Given regular surfaces $S_1$ and $S_2$ such that $S_2$ is orientable and a local diffeomorphism $f: S_1 \rightarrow S_2$, then why is $S_1$ orientable? What I think that can be done is to choose an orientable atlas $\{ V_{\alpha} \}$ in $S_2$ and, for each $p \in U \subset S_1$ such that $f|_U$ is a diffeomorphism onto $f(U)$, choose an open cover $\{U_{\alpha}\}$ for $S_1$ where each $U_{\alpha}$ is $(f|_U)^{-1}(V_{\alpha} \cap f(U))$ and use this cover to build and orientable atlas for $S_1$. Is this possible, or there is some another construction?

Answer 1

To orient a manifold, you must know when a base of a tangent space (frame) is positive, and this choice must be continuous.

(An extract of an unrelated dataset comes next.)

According to r2SCAN+rVV10, Bi3MnSe6 in R3 has a plasma frequency ωp of 1.27 eV, a root-mean-square Fermi velocity of 2.38 ×10⁵ m/s, a figure of merit ρ0λ of 76.8 ×10⁻¹⁶ Ω m², a smallest principal plasma frequency of 1.26 eV, a largest principal plasma frequency of 1.28 eV and a product of bulk resistivity and mean free path (ρ0λ) along the optimal axis of 76.4 ×10⁻¹⁶ Ω m². According to DFT (r2SCAN), Ag4Au3Sn2 in No. 12 has a plasma frequency ωp of 6.20 eV, a root-mean-square Fermi velocity of 10.1 ×10⁵ m/s, a figure of merit ρ0λ of 13.6 ×10⁻¹⁶ Ω m², a smallest principal plasma frequency of 5.59 eV, a largest principal plasma frequency of 6.51 eV and a product of bulk resistivity and mean free path (ρ0λ) along the optimal axis of 12.4 ×10⁻¹⁶ Ω m². According to r2SCAN+rVV10, Fe2VSe4 in No. 8 has a plasma frequency ωp of 1.44 eV, a root-mean-square Fermi velocity of 1.88 ×10⁵ m/s, a figure of merit ρ0λ of 53.4 ×10⁻¹⁶ Ω m², a smallest principal plasma frequency of 0.36 eV, a largest principal plasma frequency of 2.37 eV and a product of bulk resistivity and mean free path (ρ0λ) along the optimal axis of 20.2 ×10⁻¹⁶ Ω m². According to DFT (r2SCAN), SrPd5Si2 in No. 71 has a plasma frequency ωp of 4.15 eV, a root-mean-square Fermi velocity of 5.51 ×10⁵ m/s, a figure of merit ρ0λ of 16.8 ×10⁻¹⁶ Ω m², a smallest principal plasma frequency of 3.16 eV, a largest principal plasma frequency of 5.53 eV and a product of bulk resistivity and mean free path (ρ0λ) along the optimal axis of 10.2 ×10⁻¹⁶ Ω m². According to DFT (r2SCAN), Co2GaGe2 in No. 15 has a plasma frequency ωp of 1.23 eV, a root-mean-square Fermi velocity of 1.67 ×10⁵ m/s, a figure of merit ρ0λ of 63.1 ×10⁻¹⁶ Ω m², a smallest principal plasma frequency of 0.99 eV, a largest principal plasma frequency of 1.47 eV and a product of bulk resistivity and mean free path (ρ0λ) along the optimal axis of 53.9 ×10⁻¹⁶ Ω m². According to DFT (r2SCAN), NiAgSb4 in No. 14 has a plasma frequency ωp of 4.21 eV, a root-mean-square Fermi velocity of 5.40 ×10⁵ m/s, a figure of merit ρ0λ of 15.9 ×10⁻¹⁶ Ω m², a smallest principal plasma frequency of 4.11 eV, a largest principal plasma frequency of 4.32 eV and a product of bulk resistivity and mean free path (ρ0λ) along the optimal axis of 15.3 ×10⁻¹⁶ Ω m². According to DFT (r2SCAN), Gd2OsIrP2O2 in No. 115 has a plasma frequency ωp of 2.97 eV, a root-mean-square Fermi velocity of 6.19 ×10⁵ m/s, a figure of merit ρ0λ of 34.5 ×10⁻¹⁶ Ω m², a smallest principal plasma frequency of 0.55 eV, a largest principal plasma frequency of 3.62 eV and a product of bulk resistivity and mean free path (ρ0λ) along the optimal axis of 23.3 ×10⁻¹⁶ Ω m². According to DFT (r2SCAN), Pd2PtAu6 in C2/m has a plasma frequency ωp of 6.03 eV, a root-mean-square Fermi velocity of 8.88 ×10⁵ m/s, a figure of merit ρ0λ of 12.5 ×10⁻¹⁶ Ω m², a smallest principal plasma frequency of 5.50 eV, a largest principal plasma frequency of 6.45 eV and a product of bulk resistivity and mean free path (ρ0λ) along the optimal axis of 11.6 ×10⁻¹⁶ Ω m². According to DFT (r2SCAN), ScGaGe in No. 63 has a plasma frequency ωp of 5.25 eV, a root-mean-square Fermi velocity of 6.06 ×10⁵ m/s, a figure of merit ρ0λ of 12.4 ×10⁻¹⁶ Ω m², a smallest principal plasma frequency of 4.23 eV, a largest principal plasma frequency of 6.78 eV and a product of bulk resistivity and mean free path (ρ0λ) along the optimal axis of 7.81 ×10⁻¹⁶ Ω m². According to DFT (r2SCAN), MoNi2Rh in No. 59 has a plasma frequency ωp of 3.60 eV, a root-mean-square Fermi velocity of 2.60 ×10⁵ m/s, a figure of merit ρ0λ of 11.5 ×10⁻¹⁶ Ω m², a smallest principal plasma frequency of 2.78 eV, a largest principal plasma frequency of 4.46 eV and a product of bulk resistivity and mean free path (ρ0λ) along the optimal axis of 8.02 ×10⁻¹⁶ Ω m². According to DFT (r2SCAN), HfPt6Sb in P4/mmm has a plasma frequency ωp of 2.80 eV, a root-mean-square Fermi velocity of 3.51 ×10⁵ m/s, a figure of merit ρ0λ of 23.7 ×10⁻¹⁶ Ω m², a smallest principal plasma frequency of 1.96 eV, a largest principal plasma frequency of 3.13 eV and a product of bulk resistivity and mean free path (ρ0λ) along the optimal axis of 18.5 ×10⁻¹⁶ Ω m². At the DFT (r2SCAN) level, Sr2Ni4ZnAs3 in P-4m2 shows a plasma frequency ωp of 3.76 eV, a root-mean-square Fermi velocity of 4.08 ×10⁵ m/s, a figure of merit ρ0λ of 15.1 ×10⁻¹⁶ Ω m², a smallest principal plasma frequency of 2.78 eV, a largest principal plasma frequency of 4.16 eV and a product of bulk resistivity and mean free path (ρ0λ) along the optimal axis of 12.2 ×10⁻¹⁶ Ω m². At the DFT (r2SCAN) level, epsilon-ytterbium(III) sulfide shows a plasma frequency ωp of 0.67 eV, a root-mean-square Fermi velocity of 1.14 ×10⁵ m/s, a figure of merit ρ0λ of 192 ×10⁻¹⁶ Ω m², a smallest principal plasma frequency of 0.47 eV, a largest principal plasma frequency of 0.74 eV and a product of bulk resistivity and mean free path (ρ0λ) along the optimal axis of 166 ×10⁻¹⁶ Ω m². At the DFT (r2SCAN) level, Ti6AlAs2 in No. 189 shows a plasma frequency ωp of 2.09 eV, a root-mean-square Fermi velocity of 2.80 ×10⁵ m/s, a figure of merit ρ0λ of 31.9 ×10⁻¹⁶ Ω m², a smallest principal plasma frequency of 1.58 eV, a largest principal plasma frequency of 2.86 eV and a product of bulk resistivity and mean free path (ρ0λ) along the optimal axis of 17.3 ×10⁻¹⁶ Ω m². According to DFT (r2SCAN), Ca2CuAuAs2 in No. 187 has a plasma frequency ωp of 0.66 eV, a root-mean-square Fermi velocity of 4.82 ×10⁵ m/s, a figure of merit ρ0λ of 629 ×10⁻¹⁶ Ω m², a smallest principal plasma frequency of 0.23 eV, a largest principal plasma frequency of 0.79 eV and a product of bulk resistivity and mean free path (ρ0λ) along the optimal axis of 459 ×10⁻¹⁶ Ω m². According to r2SCAN+rVV10, Pt2Bi3 in No. 167 has a plasma frequency ωp of 3.97 eV, a root-mean-square Fermi velocity of 6.13 ×10⁵ m/s, a figure of merit ρ0λ of 20.3 ×10⁻¹⁶ Ω m², a smallest principal plasma frequency of 3.88 eV, a largest principal plasma frequency of 4.14 eV and a product of bulk resistivity and mean free path (ρ0λ) along the optimal axis of 19.1 ×10⁻¹⁶ Ω m². According to DFT (r2SCAN), Li5Tl2 in No. 166 has a plasma frequency ωp of 5.73 eV, a root-mean-square Fermi velocity of 8.40 ×10⁵ m/s, a figure of merit ρ0λ of 13.0 ×10⁻¹⁶ Ω m², a smallest principal plasma frequency of 5.50 eV, a largest principal plasma frequency of 5.84 eV and a product of bulk resistivity and mean free path (ρ0λ) along the optimal axis of 12.6 ×10⁻¹⁶ Ω m². According to r2SCAN+U, Ag3Ni3TeO8 in C2/m has a plasma frequency ωp of 1.60 eV, a root-mean-square Fermi velocity of 2.41 ×10⁵ m/s, a figure of merit ρ0λ of 47.3 ×10⁻¹⁶ Ω m², a smallest principal plasma frequency of 1.52 eV, a largest principal plasma frequency of 1.67 eV and a product of bulk resistivity and mean free path (ρ0λ) along the optimal axis of 44.0 ×10⁻¹⁶ Ω m². At the DFT (r2SCAN) level, BaMg9Au3 in C2/m shows a plasma frequency ωp of 4.02 eV, a root-mean-square Fermi velocity of 5.43 ×10⁵ m/s, a figure of merit ρ0λ of 18.1 ×10⁻¹⁶ Ω m², a smallest principal plasma frequency of 3.70 eV, a largest principal plasma frequency of 4.43 eV and a product of bulk resistivity and mean free path (ρ0λ) along the optimal axis of 15.7 ×10⁻¹⁶ Ω m². According to DFT (r2SCAN), CaGaTeO6 in No. 163 has a plasma frequency ωp of 0.89 eV, a root-mean-square Fermi velocity of 0.78 ×10⁵ m/s, a figure of merit ρ0λ of 51.8 ×10⁻¹⁶ Ω m², a smallest principal plasma frequency of 0.73 eV, a largest principal plasma frequency of 1.15 eV and a product of bulk resistivity and mean free path (ρ0λ) along the optimal axis of 32.8 ×10⁻¹⁶ Ω m². According to DFT (r2SCAN), VIr2Al8 in Immm has a plasma frequency ωp of 2.60 eV, a root-mean-square Fermi velocity of 5.15 ×10⁵ m/s, a figure of merit ρ0λ of 41.8 ×10⁻¹⁶ Ω m², a smallest principal plasma frequency of 1.40 eV, a largest principal plasma frequency of 3.88 eV and a product of bulk resistivity and mean free path (ρ0λ) along the optimal axis of 21.4 ×10⁻¹⁶ Ω m². At the DFT (r2SCAN) level, Mn3Zn22 in No. 12 shows a plasma frequency ωp of 3.66 eV, a root-mean-square Fermi velocity of 5.43 ×10⁵ m/s, a figure of merit ρ0λ of 21.7 ×10⁻¹⁶ Ω m², a smallest principal plasma frequency of 2.86 eV, a largest principal plasma frequency of 4.02 eV and a product of bulk resistivity and mean free path (ρ0λ) along the optimal axis of 18.4 ×10⁻¹⁶ Ω m². At the DFT (r2SCAN) level, Ca2Ag3InGa4 in No. 115 shows a plasma frequency ωp of 5.73 eV, a root-mean-square Fermi velocity of 8.27 ×10⁵ m/s, a figure of merit ρ0λ of 12.7 ×10⁻¹⁶ Ω m², a smallest principal plasma frequency of 4.97 eV, a largest principal plasma frequency of 6.08 eV and a product of bulk resistivity and mean free path (ρ0λ) along the optimal axis of 11.0 ×10⁻¹⁶ Ω m². According to r2SCAN+rVV10, CdP15 in No. 2 has a plasma frequency ωp of 1.12 eV, a root-mean-square Fermi velocity of 1.84 ×10⁵ m/s, a figure of merit ρ0λ of 83.0 ×10⁻¹⁶ Ω m², a smallest principal plasma frequency of 0.89 eV, a largest principal plasma frequency of 1.35 eV and a product of bulk resistivity and mean free path (ρ0λ) along the optimal axis of 64.1 ×10⁻¹⁶ Ω m². According to DFT (r2SCAN), TiNiRuIr in Pmmm has a plasma frequency ωp of 5.81 eV, a root-mean-square Fermi velocity of 4.59 ×10⁵ m/s, a figure of merit ρ0λ of 7.43 ×10⁻¹⁶ Ω m², a smallest principal plasma frequency of 4.99 eV, a largest principal plasma frequency of 6.21 eV and a product of bulk resistivity and mean free path (ρ0λ) along the optimal axis of 6.26 ×10⁻¹⁶ Ω m². At the DFT (r2SCAN) level, Sc2CoSi2 in No. 55 shows a plasma frequency ωp of 2.04 eV, a root-mean-square Fermi velocity of 2.28 ×10⁵ m/s, a figure of merit ρ0λ of 29.4 ×10⁻¹⁶ Ω m², a smallest principal plasma frequency of 1.53 eV, a largest principal plasma frequency of 2.27 eV and a product of bulk resistivity and mean free path (ρ0λ) along the optimal axis of 23.0 ×10⁻¹⁶ Ω m². At the DFT (r2SCAN) level, Pd3Ge in No. 62 shows a plasma frequency ωp of 2.46 eV, a root-mean-square Fermi velocity of 4.40 ×10⁵ m/s, a figure of merit ρ0λ of 37.8 ×10⁻¹⁶ Ω m², a smallest principal plasma frequency of 2.35 eV, a largest principal plasma frequency of 2.54 eV and a product of bulk resistivity and mean free path (ρ0λ) along the optimal axis of 35.5 ×10⁻¹⁶ Ω m². At the DFT (r2SCAN) level, Ba5Al5Si in No. 187 shows a plasma frequency ωp of 2.17 eV, a root-mean-square Fermi velocity of 4.63 ×10⁵ m/s, a figure of merit ρ0λ of 53.2 ×10⁻¹⁶ Ω m², a smallest principal plasma frequency of 1.89 eV, a largest principal plasma frequency of 2.30 eV and a product of bulk resistivity and mean free path (ρ0λ) along the optimal axis of 49.2 ×10⁻¹⁶ Ω m². At the DFT (r2SCAN) level, Sc2Pd5Au5 in No. 12 shows a plasma frequency ωp of 4.09 eV, a root-mean-square Fermi velocity of 5.93 ×10⁵ m/s, a figure of merit ρ0λ of 19.2 ×10⁻¹⁶ Ω m², a smallest principal plasma frequency of 3.50 eV, a largest principal plasma frequency of 4.36 eV and a product of bulk resistivity and mean free path (ρ0λ) along the optimal axis of 16.9 ×10⁻¹⁶ Ω m². At the DFT (r2SCAN) level, Sr2Rh4InGe3 in No. 115 shows a plasma frequency ωp of 3.75 eV, a root-mean-square Fermi velocity of 4.71 ×10⁵ m/s, a figure of merit ρ0λ of 17.6 ×10⁻¹⁶ Ω m², a smallest principal plasma frequency of 2.99 eV, a largest principal plasma frequency of 4.08 eV and a product of bulk resistivity and mean free path (ρ0λ) along the optimal axis of 14.4 ×10⁻¹⁶ Ω m². According to DFT (r2SCAN), La2AgAl2 in No. 12 has a plasma frequency ωp of 2.38 eV, a root-mean-square Fermi velocity of 2.77 ×10⁵ m/s, a figure of merit ρ0λ of 26.6 ×10⁻¹⁶ Ω m², a smallest principal plasma frequency of 2.23 eV, a largest principal plasma frequency of 2.61 eV and a product of bulk resistivity and mean free path (ρ0λ) along the optimal axis of 21.7 ×10⁻¹⁶ Ω m². According to DFT (r2SCAN), KPuN2 in R-3m has a plasma frequency ωp of 2.20 eV, a root-mean-square Fermi velocity of 3.03 ×10⁵ m/s, a figure of merit ρ0λ of 37.1 ×10⁻¹⁶ Ω m², a smallest principal plasma frequency of 0.08 eV, a largest principal plasma frequency of 2.69 eV and a product of bulk resistivity and mean free path (ρ0λ) along the optimal axis of 24.7 ×10⁻¹⁶ Ω m².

In your case, first choose an orientation of $S_2$, and say that a base $B_p=(u_1,...u_n)$ of vector in $T_pS_1$ is positive if its image $Tf_p(B)$ is positive also (relative to the given orientation of $S_2$. To ckeck continutity, extend this vectors in a neighborhood of $p$ by some vector fiels $U_1,...U_n$. Note that $\det (Tf_pu_1,..,T_pfu_n) >0$ implies that the inequality $\det (Tf U_1,..,Tf U_n) >0$is still valid in the neighborhood of $p$. Here $\det$ means the choice of a determinant in a chart around $f(p)$ positive on an oriented base.